First up: For a while a couple of years ago, Slate had a feature called Meaning of Life TV, in which Robert Wright interviewed a variety of interesting people. At one point I downloaded the transcript of the interview with Joseph Goldstein; I’ve cleaned up the text some and divided into post-sized chunks. The first chunk appears below; I’m going to try to schedule the remaining installments to appear automatically over the next few days. We’ll see how that goes.
Joseph Goldstein: At the end of my two years in Thailand I was just sitting in the garden of a friend who was reading from a Tibetan text and conditions just happened to come together. My mind was really concentrated, there was a lot of clarity and awareness;, and just from listening to the text something happened. There was a really transformative moment of understanding, of insight, of realization — whatever you want to call it. And that was before I had done any extensive meditative practice. I had just begun sort of exploring; so in some way my path has been catching up to that experience.

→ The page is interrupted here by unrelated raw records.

crystal, symmetry, case, method, remark, result
SnPt7Ca2As3 (0 0 1) surface, No. 119, -, ML-r²SCAN, -, surface energy 0.9 J/m²
glassy aluminum bismuth oxide (Al0.69Bi0.31O1.5), -, -, ML-r²SCAN with HSE06's shift, a learned potential made the glass; this method failed a lab check, estimated Tauc gap 3.9 eV
bilayer PbV2Te4, -, -, ML-r²SCAN+rVV10, this method failed a lab check, work of separation 0.37 J/m²
Ti9Ge7, No. 121, "neutral vacant titanium site (Vac(Ti)), Ti-rich", ML-r²SCAN, -, defect formation energy 1.7 eV
TiO2, No. 14, "chlorine at the oxygen position (Cl(O)), in the growth that favours it most", ML-r²SCAN with HSE06 band edges, further charges may be stable, formation energy with Fermi level in mid gap 1.4 eV
"glassy Se-Sb-In (29 at.% Sb and 9 at.% In, balance Se)", -, -, ML-r²SCAN+rVV10, a learned potential made the glass, formation energy -0.2 eV/atom
SnTi2O6, No. 136, -, ML-r²SCANh, -, electronic permittivity 5.4
CdAc3NaO6 (11-20) surface, No. 160, from the bulk band edges, ML-r²SCAN, -, ionization potential 4.1 eV
MnCoSb2O6, No. 15, -, ML-r²SCAN+U, without LO-TO splitting, top optical phonon 703 cm⁻¹
cubic calcium selenide (100)/monoclinic magnesium metavanadate (001) junction, -, -, ML-r²SCAN+rVV10 with HSE06 band edges, -, valence offset (film less substrate) 2.7 eV
RuTi3O8, No. 14, -, ML-r²SCAN+U, -, shear modulus 107 GPa
"glassy scandium silicon lanthanum oxide (Si/(Sc+Si+La) = 0.22, La/(Sc+Si+La) = 0.18)", -, -, ML-r²SCAN+rVV10, a learned potential made the glass, formation energy -3.6 eV/atom
ZrKRb2SeF5, No. 146, -, ML-HSE06, -, estimated band gap 5.0 eV
"glassy SiCN (atomic ratio Si:C:N = 49:25:26, ρ = 2.745 g/cm³)", -, -, ML-r²SCAN+rVV10, a learned potential made the glass, Young's modulus 249 GPa
"glassy Ti-As-Ge-Sb (33 at.% As, 24 at.% Ge and 6 at.% Sb, balance Ti)", -, -, ML-r²SCAN+rVV10, a learned potential made the glass, Young's modulus 80 GPa
β-Ga2O3(010) contacted by Ru2Si, -, -, ML-r²SCAN, -, interface energy 1.8 J/m²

# Surrogate-model predictions for known or invented materials

With ML-r²SCAN+rVV10 with HSE06 band edges, we obtain for cubic MgAl2O4(100) on top of cubic ZrOS(110) a conduction band step from the substrate to the film of 1.61 eV.
With ML-r²SCAN+rVV10 with HSE06 band edges, we obtain for R-3m Ba2NF(10-14) on R-3c Ga2O3(01-12) a conduction band step from the substrate to the film of -0.19 eV.
Calculations on P-3m1 SnSe2(0001) on I-42m Cu2CdSiTe4(001) with ML-r²SCAN+rVV10 with HSE06 band edges yield a conduction band step from the substrate to the film of -0.76 eV.
Calculations on cubic Ge(111) on top of tetragonal AgAlS2(101) with ML-r²SCAN+rVV10 with HSE06 band edges yield a conduction band step from the substrate to the film of -0.79 eV.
Estimates, from a fitted model

For each compound: ML-estimated volume per atom [Å³]; ML-estimated shear modulus [gigapascals]; ML-estimated T_m [K]; ML-estimated Young's modulus [GPa]; ML-estimated thermal conductivity [W/(cm K)]
NaSc2IrO6: 11.19 58 1700 156 0.0418
SrP2(NO5)2: 13.23 19.0 770 49.1 0.0180
KFeAs2S7 (space group P-1): 23.7 11.2 780 28.5 0.0163
Ba4Ti5Si4O22: 12.94 63 1700 163 0.0202
RbGd2Ag9Se8: 23.9 16.6 1300 43.5 0.00356
ReHC4S4: 19.21 6.6 630 16.5 0.0398
MgC5O5 (space group C2/c): 12.99 19.2 820 49.8 0.053
Sr3YO4F: 16.10 52 2300 128 0.0166
Rb2CsNbS4: 33.6 7.2 1100 18.5 0.0081
B0.9Mn0.1I3: 38.0 4.71 400 12.0 0.0128
Li6YbCl8: 19.12 18.6 890 46.6 0.0128
Rb4CuSiHO5 (space group C2/m): 18.12 14.4 920 38.5 0.0079
TbAl4Cu3O12: 9.05 129 1700 319 0.055
NbAg2P1.29As0.71S8: 21.6 14.5 930 37.0 0.0060
CsSc(MoO4)2: 18.84 16.7 1500 42.0 0.0232
RbAgS: 27.3 12.2 1000 31.5 0.0081
NaZr2CuSe5: 23.3 21.2 1400 54 0.0113
H17C6AsF2: 9.59 4.28 250 10.7 0.0217
Na6NiS4: 21.8 16.1 1200 42.2 0.0190
Ge0.3045Sn0.6779Te: 30.5 15.8 860 42.9 0.0101
Ca0.3Sr0.7S: 25.9 36.8 2400 89 0.059
As2Mo2O11 (space group Pnma): 13.15 40.7 1000 101 0.0494
Rb2Re2O5: 14.49 62 1600 157 0.0433
W0.95Ni0.05P2: 14.58 125 1900 301 0.145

Wright: To recapture that moment?
Joseph Goldstein: Not so much to recapture it, but to develop the meditative skills which would allow it to flower. So the real transformation of understanding began then, rather than going on a long path working up to a moment of transformation.
. . .
Wright: Okay. I take it it was a good feeling? Or was it just a true feeling?
Joseph Goldstein: It was a true feeling. Yes, it was mostly a true feeling. At first it was — I wouldn’t say it was a good feeling — at first it was an earthquake.

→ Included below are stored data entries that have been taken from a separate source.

Surrogate-model predictions for real and hypothetical materials (not simulated directly).

## rhodium dioxide in contact with InGaP$_{2}$ (001)
ML-r2SCAN with HSE06 band edges results
remark: this method failed a lab check
electron barrier: 1.1 eV

## nickel monoaluminide in contact with silicon (111), with Er segregated at the interface
ML-r2SCAN with HSE06 band edges results
remark: this method failed a lab check; 4f levels left out
electron barrier: 0.3 eV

# Machine-learning estimates for real and hypothetical materials

formula; method; energy per unit area to separate the interface into unrelaxed slabs [J m-2]
Pt3Sn(111)/monolayer SnSe junction; ML-r²SCAN+rVV10; 1.59
IrTe2/monolayer MoTe2 junction; ML-r²SCAN+rVV10; 0.35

K3PaU2As6 in C2/m | ML-HSE06 hybrid DFT | predicted smallest same-k valence-to-conduction gap with SOC: 1.42 eV
Ba2CoO3I in P4/nmm | ML-r2SCAN+rVV10 shifted to the HSE06 gap | optical constant n at 589 nm: 2.38
NH4H2AsO2 in R-3 | ML-r2SCAN+rVV10 shifted to the HSE06 gap | optical absorption coefficient for vertical transitions at a wavelength of 589 nm: 0.0 per μm
SrSb2F10 in Cc, at T = 300 K | ML-r2SCAN meta-GGA | lattice part of the thermal conductivity along c: 0.54 W/m·K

Hf2InY (space group P4/mmm, #123)
functional: ML-r2SCAN
permittivity at 633 nm (ε2): 21

Gd2O12Te3 (space group C2/c, #15)
functional: ML-r2SCAN
minimum lattice thermal conductivity: 1.1 W/(m K)

I3Rh (space group R-3, #148)
functional: ML-r2SCAN+rVV10 and r2SCAN
strongest infrared line: 193 cm-1

B7Ca9I2Li5O21 (space group P1, #1)
functional: ML-r2SCAN
predicted least direct gap slope with log volume: -4.9 eV

Cu(111) on CaO(001) (rock salt structure)
functional: ML-r2SCAN+rVV10
remark: this method failed a lab check
work of adhesion (at most twice the metal's surface energy): 0.9 J/m²

Ca3Co2O6 (space group C2/c, #15)
functional: ML-r2SCAN+U+rVV10
predicted least direct gap: 1.6 eV

As2BaMgPd (space group I-4m2, #119)
functional: ML-r2SCAN
Debye temperature: 246 K

I4Mn4Sb3Te8Y (space group C2/m, #12), temp. 300 K
functional: ML-r2SCAN+rVV10
lattice thermal conductivity: 0.8 W/(m K)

Wright: And it felt like insight? Now you are seeing the truth?
Joseph Goldstein: Yes.
Wright: And the truth was that in some sense the sensory world is an illusion, or is not quite the most fundamental thing?

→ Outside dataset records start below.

Estimates, from a fitted model

Columns: ML-estimated stiffness coefficient C44 [GPa]; ML-estimated characteristic Debye temperature [K]
AgErRb2Br6: 6.6 138
CoTlI3: 5.9 110
Hf2Yb3Ni2: 26 180
Nb1.24Fe1.76: 80 427
GaAl7Mn6Ge6O30: 57 549
InSi: 24 259
Sr2CdO3 (No. 164): 57 391
Cu2WCl10: 6.7 155
Mg0.34PbSb0.66O3 (No. 221): 63 338
Co0.5Ar0.5: 28 266
Sm3NiIr6: 76 236
Mn1.93Co0.5Fe0.47Ca0.12Al1.98Si3O12: 100 717
Pr0.9Ca0.1 (No. 194): 16 149
Al0.3Sc0.7N: 160 826
SmRhPt5: 80 282
Co0.8Mn0.2: 130 441
NaBr0.25Cl0.75O3: 12 307
Cs2NaBi0.25Tb0.75Br6 (Fm-3m): 8.0 141
Fe0.9977As0.0023: 120 468
Co2LuB2C: 60 423
Cu0.01Zn0.99: 40 333
K0.06Na0.94Cl: 12 307
N0.9975B0.0025: 0.43 81.4
Cu2C: 41 396
zinc dihydride (ZnH2): 14 326
Zn3Ni: 66 355
CeS0.2O1.8: 51 390
RuSi2 (P6222): 120 603
CoV: 100 415
ordered ClCs0.5K0.5: 5.3 176
Sn3ZrO8: 90 557
Ce4BaO7: 46 343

Joseph Goldstein: That, plus the sense that on the most fundamental level, experience does not refer back to an I.
Wright: Experience does not refer back to an I.
Joseph Goldstein: Right. I mean mostly we go through life with the sense of I’m thinking, I’m seeing, I’m hearing, I’m feeling. All experience kind of comes back like that. Through that moment, it was like experience became like this rather than this. It wasn’t self-referential.
Wright: Okay. Now I see what you mean; that you got there right away and then had to back up and try to get there again.
Joseph Goldstein: Not so much “get there again”, as integrate it and let the implications of it develop. Because I see that as the beginning, not the end. It’s not that all notions of self were uprooted. There are a lot of old habit patterns that go very deep. And so those kept emerging, but my way of understanding them was radically changed.